Wyatt's riddling poems and translations broke new ground in English: he introduced, as Brigden says, "the sonnet, the epigram, the Horatian verse epistle" and experimented brilliantly with ottava and terza rima. However, those readers seeking the biography of a poet may come away, not disappointed exactly, but a little confused.
Wyatt's life was eventful; close to the king, he narrowly escaped the block on two occasions. He was an opportunist, a coat-turner and "a carpetbagger" who profited from the dissolution of the monasteries and abandoned the cause of Catherine of Aragon, however reluctantly, for the much sexier Anne Boleyn, then nearly perished with her faction. He was an associate of Thomas Cromwell but again managed to slither away when disaster struck. These pressures may account for the knotty self-questioning and paranoia of his poems. Yet he also spent much of his life abroad on diplomatic missions, and it is this aspect of his life that Brigden foregrounds.

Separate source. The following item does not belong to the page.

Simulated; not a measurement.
{"formula": "AgCuPdF6", "space_group": "P4_2nm", "property": "a calculation that gave no result", "of": {"calculation": "magnetocrystalline anisotropy", "settings": {"functional": "r2SCAN", "self-consistent": false}}, "method": {"name": "magnetocrystalline anisotropy, for the crystal as relaxed in r²SCAN+U (U = 3 eV on Cu)", "program": "dft"}, "notes": ["The remaining notes are on the crystal's structure and ground state.", "r²SCAN+U can choose the wrong magnetic order, or give one to a crystal that really has none."], "caution": "The crystal's structure or ground state is in some doubt; see the notes after the results.", "structure": {"cell": {"a": 4.838, "c": 10.147}, "sites": [["Ag", "2a", 0, 0, 0], ["Cu", "2a", 0, 0, 0.3339], ["Pd", "2a", 0, 0, 0.6729], ["F", "4c", 0.1864, 0.1864, 0.5043], ["F", "4c", 0.2047, 0.2047, 0.1821], ["F", "4c", 0.223, 0.223, 0.8247]], "relaxed_in": "r²SCAN+U (U = 3 eV on Cu)", "starting_structure": "a calculated one from the Alexandria database"}, "ground_state": {"method": "r²SCAN+U", "program": "dft", "energy_above_hull_meV_per_atom": 65, "magnetic_order": "ferrimagnetic"}, "notes_on_the_results": {"notes": ["The anisotropy is not settled, since the spins' response to spin–orbit coupling could not be solved.", "The remaining notes are on the crystal's structure and ground state.", "The crystal comes out as a metal with its U, which suits insulators: a U favours moments, and an order of charges or orbitals that would open a gap can be missed."]}, "run_times": {"this_calculation": ["r²SCAN single point with force-theorem magnetic anisotropy, stopped by an error (18 atoms, 216 k-points, spin-polarised): 82 s on 16 vCPUs (AMD EPYC)."]}}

Brigden vividly paints the fascination and horror felt in Europe at England's brutish king and his break with Rome. It suited Henry for Charles V, the Holy Roman Emperor, and Francis I of France to be at odds, making him more influential as a power-broker; he also, for obvious reasons, bitterly opposed the Pope. Wyatt's thankless task was to swivel and manoeuvre at Charles's court, all the time at risk of Henry's rages.
Brigden is upfront about the impossibility of reconstructing Wyatt's character at this distance: "Wyatt was, and remains, elusive." Why did he break with his wife? We don't know. His relationship with his mistress, Elizabeth Darrell, is equally opaque. Henry Howard, Earl of Surrey, another poetic innovator, wrote a 38-line epitaph, one line for each year of Wyatt's life, which begins: "Wyatt resteth here, that quick could never rest." Yet of their friendship we get only glimpses: "In Calais, did Wyatt and Surrey sing of arms and the man? ... perhaps it was Surrey's 'pastime and disport' to read and rhyme with Wyatt … At court, they may often have met …" Or not.
In the acknowledgements, Brigden says she "quailed" at the prospect of writing about Wyatt's poetry. It is generously quoted but not examined in depth; Brigden seems much more interested in his life as a Tudor ambassador. Ultimately, Wyatt's "heart's forest" remains unpenetrated.